I expected to enjoy my kids' infancies a lot more than I did. I got socked with raging PPD after each birth, didn't acknowledge it, and did things like scream at my babies to shut up. :-( I am coming out the other side, but babyhood was horribly harder than I thought it would be.
I also thought they would watch less TV and I would be more crafty with them, but up until April our living situation was so f*ed up. We've done more fun stuff as a family in the last 3 months than we have in the last 2 years before that combined.
DS - December 2006
DD - December 2008
OMG, I am SUCH a meddler when DH parents. I fully expect him to turn around and tell me to shut the eff up one day when I jump in and tell him what to do. I wish I would stop it. It's almost like a reflex thing and the words are out of my mouth before I can stop them.
The yelling and temper stuff are things I feared but hoped wouldn't ever be directed toward my child. Fail.
Alex (11/14/06) and Nate (5/25/10)
"Want what you have, do what you can, be who you are." - Rev. Forrest Church
This is mine too. DD1 was unplanned and I didn't even really like kids, so I was really nervous. I hadn't even held a baby until they put her in my arms. I was surprised how naturally parenting came and how much I love being a mother. Then I was afraid to quit my job but I LOOOVE being a SAHM now.
OK, that sounded cheesy.
I also thought I'd love it when DD1 got bigger and we could play dolls/pretend/etc. I bought her a big ass dollhouse and everything. Yeah, it's not that fun. Maybe when she's like 5 or 6.
I said I wouldnt let a child stop me and DH from going out 2x a month...we've had about 3 dates since he was born.
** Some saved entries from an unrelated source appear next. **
Task: estimate the r2SCAN+rVV10 result for orthorhombic Ge2Ni4Si2Zr3 [Immm].
Answer: E_f -0.89 eV atom⁻¹

Task: estimate the PBEsol result for ZrTi3Nb3 [P21/m].
Answer: E_f 0.06 eV atom⁻¹

Task: estimate the LDA result for orthorhombic Ga3Pt5 [Pbam] (remark: doubtful: it includes the strain energy of another functional's geometry).
Answer: E_f -0.57 eV atom⁻¹

Q: What does r2SCAN give for CsRb3Ca2H8 [Amm2]?
A: The E_f is -0.43 eV atom⁻¹.

Q: What does HSE06 give for orthorhombic AgS2Y [P212121]?
A: The E_f is -1.55 eV atom⁻¹.

Task: estimate the vdW-DF2 result for tetragonal O2TeU2 [I4/mmm] (remark: doubtful: it includes the strain energy of another functional's geometry).
Answer: E_f -2.55 eV atom⁻¹

Task: estimate the LDA result for monoclinic NiPd3Si2Y4 [Cm] (remark: doubtful: it includes the strain energy of another functional's geometry).
Answer: E_f -0.87 eV atom⁻¹

Task: estimate the r2SCAN+SOC result for rhombohedral CuGa2LaPt4 [R-3m] (remark: doubtful: it includes the strain energy of another functional's geometry).
Answer: E_f -0.75 eV atom⁻¹

Task: estimate the r2SCAN result for rhombohedral Ag6Mg8Sn [R-3].
Answer: E_f -0.11 eV atom⁻¹

Task: estimate the WC result for orthorhombic Ca2CoCuO4 [Cmmm] (remark: doubtful: it includes the strain energy of another functional's geometry).
Answer: E_f -1.74 eV atom⁻¹

Task: estimate the PET-OMAD-S (machine-learned potential) result for monoclinic Au7Sb3 [C2/m].
Answer: E_f 0.02 eV atom⁻¹

Task: estimate the mBEEF result for monoclinic BCLa6Mg4 [C2/m] (remark: doubtful: it includes the strain energy of another functional's geometry).
Answer: E_f -0.07 eV atom⁻¹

Simulation summary

compound; space group; theory; volume [A^3/atom]; experimental value
YCuW2O8; P-1; SevenNet-l3i5 (machine-learned potential); 13.6; YCuW2O8 (P1): volume 12.59 Å³/atom (diffraction)
Nb5MnAu4; P4/mmm; r²SCAN; 16.8; -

Formula & Space group & Theory & Result \\
\hline
Sc5Mg2Ir2In & P4/mbm & r2SCAN meta-GGA & 3d-projected electron count per Sc site in the occupied bands 1.9; occupied Sc 3d band centre relative to EF -1.85 eV; 5d-projected electron count per Ir site in the occupied bands 8.2; occupied Ir 5d band centre relative to EF -2.89 eV; 5s-projected electron count per In site in the occupied bands 1.3; occupied In 5s band centre relative to EF -5.74 eV \\
Ba6Cu11F34 & P-1 & r2SCAN meta-GGA & Cu–F nearest-neighbor distance 1.86 angstrom; Ba–F nearest-neighbor distance 2.64 angstrom \\
Li4AsF & Cmc21 & r2SCAN meta-GGA & electron m* (∥ c) 0.39 mₑ; electron mass parallel to the a-axis 0.47 mₑ; electron effective mass me* along the b direction 1.2 mₑ \\
TiCoNiSi & F-43m & r2SCAN meta-GGA & Co–Si nearest-neighbor distance 2.49 angstrom; Ti–Co nearest-neighbor distance 2.49 angstrom; Ti–Ni nearest-neighbor distance 2.49 angstrom \\
BaMg3Cu & Pm-3m & r2SCAN meta-GGA & elastic constant C11 89.5 GPa; elastic constant C12 4.9 GPa; elastic constant C44 15.7 GPa \\
manganese(IV) carbonate & R-3 & r2SCAN+U+rVV10 & electron effective mass mn* (density of states) 16 mₑ; effective density of states in the conduction band at 300 K 1.7e+21 cm^-3; ΔE to next CB (same spin) 0.00 eV; separation between Ec↑ and Ec↓ 0.74 eV; mh* 3.1 mₑ; hole DOS effective mass 9.3 mₑ \\
LaRhIrSnP & P4/nmm & HSE06 hybrid DFT & calculated band gap including spin-orbit coupling 0.00 eV \\
C14 ScFe2 & - & r2SCAN meta-GGA & real permittivity ε′ at 633 nm 0.04; imaginary part of the dielectric constant at a wavelength of 633 nm 24 \\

Computed values

CsCl-type RuSi (Pm-3m)
functional: DFT-PBEsol
lattice constant a: 2.910 angstrom
experimental value: a = 2.909 Å (CsCl type)

2H-AlN, zinc replacing aluminum neighboring a vacant nitrogen site, in its lowest form at each charge
functional: DFT-HSE06
remark: not checked against measurements
(0/+1) donor level above the valence band: 1.44 eV
pressure coefficient of the (+1/0) charge transition level with respect to the valence band edge: -29 meV/GPa
pressure derivative of the (+1/0) level depth below the conduction-band minimum: 73 meV/GPa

My mom just isn't into babysitting (unless we're paying her), my sister is too busy, and my dad has told us he just can't handle LO.
I also said no tv until 2...we made it until last week when we went out of town and he was getting up at an ungodly early hour and I didnt want him waking the rest of the house.
Lastly, I said I would take my baby everywhere with me (errands, etc) and I rarely even leave the house with him...I schedule my errands around when DH is home. I think thats the laziest thing I do, but I honestly hate lugging around the big diaper bag, getting him in/out of carseat, his whining to be held instead of riding in the cart, etc etc.